A remote code execution bug in Avaya VoIP phone, used by 90 percent of Fortune 500 companies, went unnoticed for 10 years until it was patched recently. The vulnerability is tracked as CVE-2009-0692.
What’s the matter?
The security flaw was revealed at the Black Hat conference by Philippe Laulhert, a security analyst at McAfee. The vulnerability impacts Avaya 9600 series IP Deskphone, although J100 Series IP Phones and B100 Series Conference Phones (B189) also include the vulnerable package. The flaw can be abused to gain access to a root shell on the phone. It can also allow an attacker to reverse-engineer the file on the phone.
Laulhert noted that the age of the code is a ‘big red flag’.
What is the vulnerability?
The CVE-2009-0692 is a stack overflow buffer vulnerability that exists in the ISP Dynamic Host Configuration Protocol (DHCP) client. It affects the models with the H.323 software stack.
The flaw has received a score of 10 on the CVSS severity scale. Avaya’s advisory states that, "if the DHCP client were to receive a malicious DHCP response, it could crash or execute arbitrary code with the permissions of the client (root)."

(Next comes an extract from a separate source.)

A neutral C interstitial in HfRh₆Sb [#123] (cell size N_atoms = 32) was studied in r²SCAN, where its density of states within about 0.4 eV of the Fermi energy equals 0.635 states/eV per atom.

NiHfAs₂(100) [#129] (3.8 Å thick film) was studied in LDA, where its vacuum work function equals 5.40 eV.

Meanwhile, McAfee says that attackers could leverage the RCE vulnerability to hijack a phone’s normal operations and steal audio. While the attack could be performed by directly connecting to a laptop, it could also be triggered as long as there is a network connection to the target phone.
Avaya fixed the problem in a firmware update released on June 25, 2019.The users have been asked to upgrade 9600 Series IP Deskphones, J100 Series IP Phones and B100 Series Conference to versions 6.8.2 or later in order to address the issue.